**Problem requirements:**
In the passage on Western Marxists and the New Left, who is identified as the oldest figure on Denning's list of New Left thinkers?

**Excerpt provided:**
For the previous generation of Western Marxists that included Lukács, Gramsci, Benjamin and others, this was not even a question. For most of them, the agent of change was by necessity the proletariat. 1968 showed that a crucial change was underway in society in this respect as well. In many ways, the hopes of 1968 did not materialize, and the widespread disappointment among leftist intellectuals eventually led to serious reconsiderations. If the working class, as it was depicted in classic Marxist thought, no longer existed, who could then take its place and mission?

The oldest figure on Denning’s list of New Left thinkers, Roland Barthes, has something quite unorthodox to say in 1972: “one of the tasks of this century is to learn how the petite bourgeoisie can itself become a progressive class. I believe that if we do not find the answer to that question, history might hang fire for a long time. [. . .] There is no social class, no group that is safe from this general contagion of petit-bourgeois culture.”31 The relationship of progressive culture to bourgeois culture has had a rather contested history in the works of leftist intellectuals. The issue was addressed by Marx, Lukács (also in the very essay Enzensberger quotes), Horkheimer and Adorno (in a way that was to be criticized by Enzensberger), and Enzensberger himself could not avoid reflecting on the matter, either.

**Raw data:**
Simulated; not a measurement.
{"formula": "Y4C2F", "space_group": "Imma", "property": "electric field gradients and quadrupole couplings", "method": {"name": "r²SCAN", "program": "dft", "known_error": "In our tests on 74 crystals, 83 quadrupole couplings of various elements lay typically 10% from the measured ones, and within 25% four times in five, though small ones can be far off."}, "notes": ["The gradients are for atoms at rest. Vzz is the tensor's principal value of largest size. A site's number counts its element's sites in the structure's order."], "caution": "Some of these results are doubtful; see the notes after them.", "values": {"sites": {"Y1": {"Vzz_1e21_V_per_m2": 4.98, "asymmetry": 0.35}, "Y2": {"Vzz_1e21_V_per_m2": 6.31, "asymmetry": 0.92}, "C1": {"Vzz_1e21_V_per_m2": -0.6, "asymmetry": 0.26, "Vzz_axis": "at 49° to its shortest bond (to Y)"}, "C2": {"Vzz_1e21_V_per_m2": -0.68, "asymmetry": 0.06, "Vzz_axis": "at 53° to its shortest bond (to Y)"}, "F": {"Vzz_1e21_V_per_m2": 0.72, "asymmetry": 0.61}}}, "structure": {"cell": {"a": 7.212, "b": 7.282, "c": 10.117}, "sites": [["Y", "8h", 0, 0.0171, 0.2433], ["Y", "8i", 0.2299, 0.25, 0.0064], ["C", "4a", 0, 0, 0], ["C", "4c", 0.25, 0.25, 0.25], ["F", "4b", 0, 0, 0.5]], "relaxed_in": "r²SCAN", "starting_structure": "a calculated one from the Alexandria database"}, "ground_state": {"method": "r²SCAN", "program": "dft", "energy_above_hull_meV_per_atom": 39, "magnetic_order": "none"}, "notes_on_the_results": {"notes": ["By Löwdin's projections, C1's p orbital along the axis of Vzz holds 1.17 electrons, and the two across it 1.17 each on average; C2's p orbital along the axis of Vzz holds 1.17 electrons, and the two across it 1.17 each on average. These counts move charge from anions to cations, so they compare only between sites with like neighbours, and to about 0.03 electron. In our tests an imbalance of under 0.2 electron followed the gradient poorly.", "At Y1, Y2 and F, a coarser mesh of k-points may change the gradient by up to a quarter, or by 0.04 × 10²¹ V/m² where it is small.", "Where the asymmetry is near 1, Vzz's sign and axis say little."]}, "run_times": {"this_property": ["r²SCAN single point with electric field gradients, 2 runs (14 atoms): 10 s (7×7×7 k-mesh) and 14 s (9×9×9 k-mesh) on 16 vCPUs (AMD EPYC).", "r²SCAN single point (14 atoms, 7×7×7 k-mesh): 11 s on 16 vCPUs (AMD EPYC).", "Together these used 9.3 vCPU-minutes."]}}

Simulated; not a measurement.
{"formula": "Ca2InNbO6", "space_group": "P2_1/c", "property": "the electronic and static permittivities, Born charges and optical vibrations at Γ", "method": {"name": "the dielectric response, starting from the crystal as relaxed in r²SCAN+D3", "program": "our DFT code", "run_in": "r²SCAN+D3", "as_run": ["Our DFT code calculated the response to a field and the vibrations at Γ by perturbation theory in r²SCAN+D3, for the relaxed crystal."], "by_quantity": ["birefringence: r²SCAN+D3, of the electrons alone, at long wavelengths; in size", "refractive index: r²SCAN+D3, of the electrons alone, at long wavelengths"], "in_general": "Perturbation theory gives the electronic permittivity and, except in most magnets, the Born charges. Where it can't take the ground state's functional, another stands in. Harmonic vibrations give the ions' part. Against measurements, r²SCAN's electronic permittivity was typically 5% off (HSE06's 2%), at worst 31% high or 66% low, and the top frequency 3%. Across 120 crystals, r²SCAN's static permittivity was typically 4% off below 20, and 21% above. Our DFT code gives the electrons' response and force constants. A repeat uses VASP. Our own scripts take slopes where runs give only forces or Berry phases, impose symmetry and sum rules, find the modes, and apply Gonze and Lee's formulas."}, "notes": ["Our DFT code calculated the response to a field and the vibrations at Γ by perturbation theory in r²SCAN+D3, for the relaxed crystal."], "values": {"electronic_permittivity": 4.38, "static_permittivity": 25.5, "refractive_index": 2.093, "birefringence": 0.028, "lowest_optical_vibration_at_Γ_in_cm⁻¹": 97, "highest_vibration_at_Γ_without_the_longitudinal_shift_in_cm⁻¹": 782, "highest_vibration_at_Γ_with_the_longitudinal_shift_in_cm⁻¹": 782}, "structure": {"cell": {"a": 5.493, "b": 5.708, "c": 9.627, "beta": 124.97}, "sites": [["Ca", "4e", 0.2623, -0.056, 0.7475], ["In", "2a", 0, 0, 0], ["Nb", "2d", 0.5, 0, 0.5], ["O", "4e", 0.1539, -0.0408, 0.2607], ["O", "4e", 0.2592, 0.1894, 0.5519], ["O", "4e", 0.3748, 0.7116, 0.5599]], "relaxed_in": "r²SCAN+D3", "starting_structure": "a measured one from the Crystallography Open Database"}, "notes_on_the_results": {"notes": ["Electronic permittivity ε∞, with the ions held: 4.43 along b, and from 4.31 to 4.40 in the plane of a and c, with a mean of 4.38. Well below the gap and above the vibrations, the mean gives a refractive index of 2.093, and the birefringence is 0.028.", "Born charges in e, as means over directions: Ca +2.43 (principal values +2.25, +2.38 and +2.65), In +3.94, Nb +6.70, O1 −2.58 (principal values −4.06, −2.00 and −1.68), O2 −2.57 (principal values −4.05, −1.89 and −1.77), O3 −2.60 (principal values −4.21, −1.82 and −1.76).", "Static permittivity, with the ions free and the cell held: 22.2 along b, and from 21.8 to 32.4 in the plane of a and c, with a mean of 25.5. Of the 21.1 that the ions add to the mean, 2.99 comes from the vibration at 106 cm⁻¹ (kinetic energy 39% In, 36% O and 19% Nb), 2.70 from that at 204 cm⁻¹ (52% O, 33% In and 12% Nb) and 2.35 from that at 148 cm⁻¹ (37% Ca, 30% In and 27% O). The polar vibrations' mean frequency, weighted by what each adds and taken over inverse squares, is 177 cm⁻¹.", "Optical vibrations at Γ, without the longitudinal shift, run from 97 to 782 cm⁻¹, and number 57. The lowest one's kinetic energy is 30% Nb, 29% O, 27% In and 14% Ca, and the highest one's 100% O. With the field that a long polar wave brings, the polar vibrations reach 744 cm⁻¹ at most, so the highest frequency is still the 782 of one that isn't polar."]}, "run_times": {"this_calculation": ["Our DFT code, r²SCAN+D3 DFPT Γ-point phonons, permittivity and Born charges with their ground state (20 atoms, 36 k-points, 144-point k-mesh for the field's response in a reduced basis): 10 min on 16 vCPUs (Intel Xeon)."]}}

**Expected output:**
Roland Barthes